WXXV-TV

WXXV-TV

Gulfport/Biloxi/Pascagoula/
Hattiesburg, Mississippi
City of license Gulfport
Branding WXXV 25
MyXXV2 (on DT2)
Slogan Fox for South Mississippi
Total Variety (on DT2)
Channels Digital: 48 (UHF)
Virtual: 25 (PSIP)
Subchannels 25.1 Fox
25.2 MyNetworkTV
Owner Morris Multimedia
(Morris Network of
Mississippi, Inc.)
First air date February 14, 1987
Call letters' meaning XXV = Roman numeral 25
(former analog and current
PSIP channel number)
Former channel number(s) 25 (UHF analog, 1984-2009)
Former affiliations Independent (1987-1992)
UPN (secondary, 1995-2006)
Transmitter power 300 kW
Height 456 m
Facility ID 53517

WXXV-TV is the Fox-affiliated television station for the Mississippi Gulf Coast licensed to Gulfport. It broadcasts a high definition digital signal on UHF channel 48 (or virtual channel 25.1 via PSIP) from a transmitter on Wire Road East in unincorporated Southeastern Stone County. The station can also be seen on Comcast channel 3 and Cable ONE channel 9. There is a high definition feed provided on Comcast digital channel 434 and Cable ONE digital channel 475. Owned by Morris Multimedia, WXXV has studios on U.S. 49 in Gulfport near Lyman. Syndicated programming on the station includes Law & Order: Criminal Intent, Family Guy, How I Met Your Mother, and The Big Bang Theory among others.

Contents

Digital television

The station operates the area's MyNetworkTV affiliate on a second digital subchannel. Known on-air as MyXXV2, this service can also be seen on Cable ONE channel 18 and Comcast digital channel 220. Syndicated programming on the station includes Scrubs, The Office, Excused, and My Name Is Earl along with others.

Channels (virtual/physical) Video Aspect Programming
25.1/48.1 720p 16:9 main WXXV programming/Fox (HD)
25.2/48.2 480i 4:3 "MyXXV2" (SD)

History

The station signed-on February 14, 1987 as the market's third television outlet (after WLOX and WMAH-TV). Airing an analog signal on UHF channel 25, WXXV was Mississippi's third Independent to launch after WDBD in Jackson and WNTZ-TV in Natchez. It would not join Fox as the area's first affiliate until 1992. WXXV aired the ABC crime drama NYPD Blue starting in 1994 when local ABC affiliate WLOX refused to air the show. From 1995 until September 2006, the station also featured some limited UPN programming out-of-pattern through a secondary relation. Its broadcasts became digital-only on February 17, 2009.[1] The station continues to broadcast on digital channel 48.[2] However, through the use of PSIP, digital television receivers display WXXV's virtual channel as 25. It was added to DirecTV's local station offering on June 16, 2010.

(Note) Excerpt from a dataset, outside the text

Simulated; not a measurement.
{"formula": "Tl2Ru2O7", "space_group": "Fd-3m", "property": "band gap", "method": {"name": "HSE06, without phonons or spin–orbit coupling", "program": "dft", "known_error": "In our one test on a magnet of a 4d or 5d metal HSE06's gap was about 2 eV wider than the measured one, and in 44 magnetic insulators of 3d metals it missed by 0.7 eV on average."}, "notes": ["HSE06's band edges were sought on its k-mesh, at points where the ground state's bands lie at or near their edges, and where its own levels pointed to a narrower gap. So a place that symmetry doesn't fix is usually taken from those bands, and is only rough.", "Spin–orbit coupling, which is left out, may change this gap.", "Coordinates of k are in the reciprocal axes of the conventional cell.", "The remaining notes are on the crystal's structure and ground state.", "The magnetic orders were compared without spin–orbit coupling, which is strong on Ru, and can change which is lowest.", "r²SCAN can choose the wrong magnetic order, or give one to a crystal that really has none."], "caution": "Some of these results are doubtful; see the notes after them.", "values": {"band_gap_eV": 1.1, "gap_type": "indirect", "valence_top_at": "near k = (0.9, 0.41, 0)", "conduction_bottom_at": "near k = (0.77, 0, 0)", "least_direct_gap_eV": 1.13, "least_direct_gap_at": "X", "band_gap_with_spin_orbit_eV": null}, "structure": {"origin_choice": 2, "cell": {"a": 10.217}, "sites": [["Tl", "16c", 0, 0, 0], ["Ru", "16d", 0.5, 0.5, 0.5], ["O", "8a", 0.125, 0.125, 0.125], ["O", "48f", 0.4244, 0.125, 0.125]], "relaxed_in": "r²SCAN", "starting_structure": "a calculated one from the Materials Project"}, "ground_state": {"method": "r²SCAN", "program": "dft", "energy_above_hull_meV_per_atom": 0, "band_gap_eV": 0.07, "band_gap_with_spin_orbit_eV": 0.07, "magnetic_order": "antiferromagnetic", "kind_of_order_is_decided_in_this_method": false}, "notes_on_the_results": {"notes": ["HSE06 can hold up moments and open a false gap in a compound of a 4d or 5d metal that is really a metal, as many ruthenates and molybdates are.", "HSE06 with spin–orbit coupling isn't set up here for magnets. The change that the coupling makes in r²SCAN would leave a gap of 1.09 eV, but what it does to this partly filled shell there needn't hold in HSE06.", "The remaining notes are on the crystal's structure and ground state.", "The magnetic order is undecided, since the states that were compared may fill their orbitals differently.", "In its magnetic order, a distortion shifts atoms by up to 0.03 Å, which is averaged out in the structure that is given."]}, "run_times": {"this_property": ["HSE06 single point with band energies (22 atoms, 3×3×3 k-mesh, bands at 10 k-points, spin-polarised): 63 s on 16 vCPUs (AMD EPYC)."]}}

The station served as the Hattiesburg/Laurel market's longtime default Fox affiliate. WXXV's transmitter tower site and directional antenna pattern are strategically located and designed to enable the station to cover all cities along Mississippi's Gulf Coast and Pine Belt regions. In addition, WXXV could be picked up locally on Comcast systems. On October 13, 2011, low-powered WHPM-LD joined the network as the Pine Belt's first ever Fox outlet. Despite the addition of that outlet to the network, Comcast in Hattiesburg and Laurel continue offering WXXV's standard and high definition channels on its system. That market still lacks its own MyNetworkTV affiliate resulting in WXXV-DT2 being the area's default affiliate over-the-air and through cable television.

Newscasts

The station airs all national breaking news coverage from Fox News and the network's weekly public affairs show. Unlike most Fox affiliates, it does not currently operate a local news department of its own but has done so in two previous attempts in the past. In the early-1990s, WDBD aired a local newscast called Mississippi News Tonight which was simulcasted on WXXV. Likewise, it featured regional news and weather coverage despite being produced at WDBD's studios in Jackson. Due to low ratings and inconsistent viewership, the program was dropped from both outlets after only a year on-the-air. For a few years in the late-1990s and early-2000s, WXXV operated its own locally-based news operation from its Gulfport facilities. A local newscast, known as Fox 25 News at Nine, attempted to provide another option for viewers in the market besides longtime dominant WLOX. For an unknown reason, however, this effort also eventually ceased production.